Duckdb will be started using docker so you dont need to have duckdb installed on your machine.

Setup

Commands

Download DuckDB database from S3

A prepared DuckDB database can be downloaded from S3.

  • pnpm download-duckdb-s3 will download the notebook and DuckDB database from S3.

Generate report

  • pnpm generate-report

This command generates a new report in ./generate-report. There will be 3 files after generation is done :

  • generate-report.parquet the parquet file containing all loop data used for report generation

  • generate-report.db the duckdb database used for report generation. this database is based on the data from the parquet file.

  • generate-report.md the loop report in markdown + mermaid format

report generation

The report parts are located in ./scripts/generate-report-parts. They will be executed in alphabetical order utilizing the run-parts command.

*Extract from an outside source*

# Surrogate-model predictions for possibly hypothetical materials (not first-principles results)

compound; functional; electron barrier [eV]
Rh(001) on WO3(010) (monoclinic tungsten trioxide structure); ML-r2SCAN+rVV10 with HSE06 band edges; 0.04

Each script located in ./scripts/generate-report-parts must be executable. So you need to make it executable using chmod +x ... (or copy an existing one which is already executable).

The output of all scripts will be collected together into ./generate-report/generate-report.md (Output will also be displayed in the terminal).

How to add new insights to the report

  • choose where the new insight should appear in the report (remember report parts will be executed in alphabetical order).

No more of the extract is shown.